Molten magnesium oxidises rapidly during casting and handling unless it is protected by an atmosphere that stabilises the surface. In this article, results from the analysis of magnesium melt surfaces exposed to SO2 and different fluorine-containing atmospheres are reported. The microstructure of the surface films, formed during controlled exposure in laboratory scale experiments, have been characterised using X-ray diffraction (XRD), electron probe microanalysis (EPMA) and transmission electron microscopy (TEM). Both SO2 and the fluorine-containing gases were found to protect the melt from burning and vaporisation in oxidising atmospheres.
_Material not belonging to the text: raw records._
Computed values

When Cs2Rb2Ag2PAs [Pm] is calculated with Hartree-Fock (remark: doubtful: it includes the strain energy of another functional's geometry), the Cs₄Ag₂PAs–Rb₄Ag₂PAs mixing energy (Amm2 endmembers as reference) is 1.223 meV per atom.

Q: What does r2SCAN give for an O atom (bonded to 1 In, 2 Ga and 1 Zn; 2.92 Å from the defect) at an O vacancy holding two H (charge 0; as two H on metals; the missing O was bonded to 1 In, 1 Ga and 1 Zn; nearest metals Ga at 1.9 Å, Zn at 2.3 Å, In at 2.5 Å, Ga at 2.8 Å and Ga at 3.1 Å) in InGaZnO4 in the amorphous state (remark: not checked against measurements; a learned potential made the glass; includes a lasting rearrangement of the glass; with the core hole its sign may differ)?
A: The initial-state O 1s binding-energy shift (relative to its element's mean in the defect-free film) is -0.19 eV and the initial-state O 1s binding-energy shift (relative to the same atom without the defect) is -0.12 eV.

Calculated properties

Within DFT (PBEsol), Ti2Al3Co3 (R-3m) is found to have a bulk modulus of 156 GPa. Within SevenNet-0 (machine-learned potential), ZnN (F-43m) is found to have a bulk modulus of 130 GPa. Zr4Ta4SiGe3 (Pm) was studied in DFT (PBEsol), where its bulk modulus equals 168 GPa. Ba4CuAgSi6 (Fmm2) was studied in DFT (PBEsol), where its bulk modulus equals 58 GPa. Within MACE-MPA-0 (machine-learned potential), WAsS5 (C2/c) is found to have a bulk modulus of 29 GPa. Within MACE-MPA-0 (machine-learned potential), SrEuPd2As2 (Imm2) is found to have a bulk modulus of 66 GPa. Al8GaSi (P1) was studied in PET-OMAD-S (machine-learned potential) (remark: doubtful), where its bulk modulus equals 77 GPa. Within DFT (r2SCAN), SrCdS2O8 (R-3) (lattice fixed to that of SrMgS2O8) is found to have a bulk modulus of 96 GPa. Within SevenNet-0 (machine-learned potential), MnCd7SeTe7 (Pmm2) is found to have a bulk modulus of 35 GPa. Within PET-OMat-S (machine-learned potential), CoNb2Si2 (C2/m) is found to have a bulk modulus of 201 GPa. Within hybrid DFT (HSE06), Cu7In (Fm-3m) is found to have a bulk modulus of 115 GPa. Within PET-OMat-S (machine-learned potential), Mn2NbB4 (Immm) is found to have a bulk modulus of 261 GPa. Ru11Si5 (Pm-3m) (lattice fixed to that of Fe11Si5) was studied in MACE-MPA-0 (machine-learned potential), where its bulk modulus equals 567 GPa. GdAgO2 (R-3m) was studied in SevenNet-l3i5 (machine-learned potential), where its bulk modulus equals 103 GPa. BAl4As4Sb (I-4m2) was studied in DFT (r2SCAN), where its bulk modulus equals 77 GPa. Ru2VO6 (P42/mnm) was studied in DFT (r2SCAN), where its bulk modulus equals 278 GPa. ordered Cd0.25Hg0.75Te (R3m) was studied in Stillinger-Weber (force field), where its bulk modulus equals 42 GPa. Within BEEF-vdW, LaPt2Ni (P4/mmm) is found to have a bulk modulus of 117 GPa. Within MACE-MPA-0 (machine-learned potential), CrRhGa (P3m1) is found to have a bulk modulus of 155 GPa. Within hybrid DFT (HSE06), ditantalum silicide (I4/mmm) is found to have a bulk modulus of 212 GPa. zeta-Ta4C3 was studied in SevenNet-l3i5 (machine-learned potential), where its bulk modulus equals 277 GPa. Within hybrid DFT (HSE06), double perovskite Ba2CdWO6 (Fm-3m) is found to have a bulk modulus of 131 GPa. Within DFT (r2SCAN), Pb5GeSe3S3 (P4/mmm) is found to have a bulk modulus of 54 GPa. Within DFT (r2SCAN), In4NAs3 (P3m1) is found to have a bulk modulus of 65 GPa.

DFT results

With HISS, we obtain for the (110) CaScAu₄ surface in P4/mmm, #123 (film thickness 10.1 Å) a work function φ of 3.7 eV. Calculations on the (010) AuAsTe surface in Cm, #8 (film thickness 4.0 Å) with DFT (LDA) yield a work function φ of 4.1 eV. Calculations on the (100) Ba₈Au₂P surface in C2/m, #12 (film thickness 13.2 Å) with hybrid DFT (HSE06) yield a work function φ of 2.4 eV. With hybrid DFT (HSE06), we obtain for the (0001) ScAl₂Si₂ surface in P3̄m1, #164 (film thickness 12.3 Å) a work function φ of 4.1 eV.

{"compound": "GaAl₂BAs₄", "space_group": "No. 38", "method": "r²SCAN", "density [g/cm³]": 4.396, "mean distance to the nearest neighbour [Å]": 2.280, "lattice constant a [Å]": 3.852, "lattice constant b [Å]": 7.722, "lattice constant c [Å]": 11.03, "mean distance from the As site to its first shell of neighbours [Å]": 2.335}
{"compound": "LiNbRhGa", "space_group": "No. 216", "method": "PBE0", "theoretical smallest direct gap [eV]": 2.163}
{"compound": "BaAu2Sn2", "space_group": "I4/mmm", "system": "on the lattice of BaAu2Ga2", "method": "HSE12s", "theoretical band gap [eV]": 0.0}
{"compound": "K₂MgGeS₄", "space_group": "No. 121", "method": "r²SCAN", "static dielectric constant": 7}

DFT results

formula & space group & method & mean atomic volume [A^3/atom] \\
\hline
ordered Ga0.5Al0.5N & P3m1 & MACE-MPA-0 (machine-learned potential) & 11.2 \\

{"formula": "rhombohedral C18H48GeSi3Sn", "sg": "R3, #146", "xc": "r²SCAN+rVV10", "Bader volume averaged over Sn sites [Å3]": 20.7, "Bader volume averaged over Ge sites [Å3]": 27.2, "Bader volume averaged over Si sites [Å3]": 7.8, "Bader volume averaged over C sites [Å3]": 12.1, "Bader volume averaged over H sites [Å3]": 7.4}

The protected surfaces generally had a shiny metallic appearance, but turned dull grey after extended exposure to high concentrations of fluorine containing gases. All the surface films initially consisted of small crystallites of MgO forming a thin continuous film. This film was found to contain some sulphur when the melt was protected by SO2, while fluorine was the only element detected in the oxide when SF6 or other fluorine-containing gases were used for protection. With increasing exposure time, the films gradually grew thicker and the fluorine/oxygen-ratio of the films formed in fluorine-containing atmospheres increased. Finally, after long term exposure to fluorine containing atmospheres, the thermodynamically stable MgF2-phase was formed. In a N2 atmosphere, SO2 and SF6-additions did not protect the magnesium, indicating that a rapid initial formation of MgO is necessary to obtain protective films.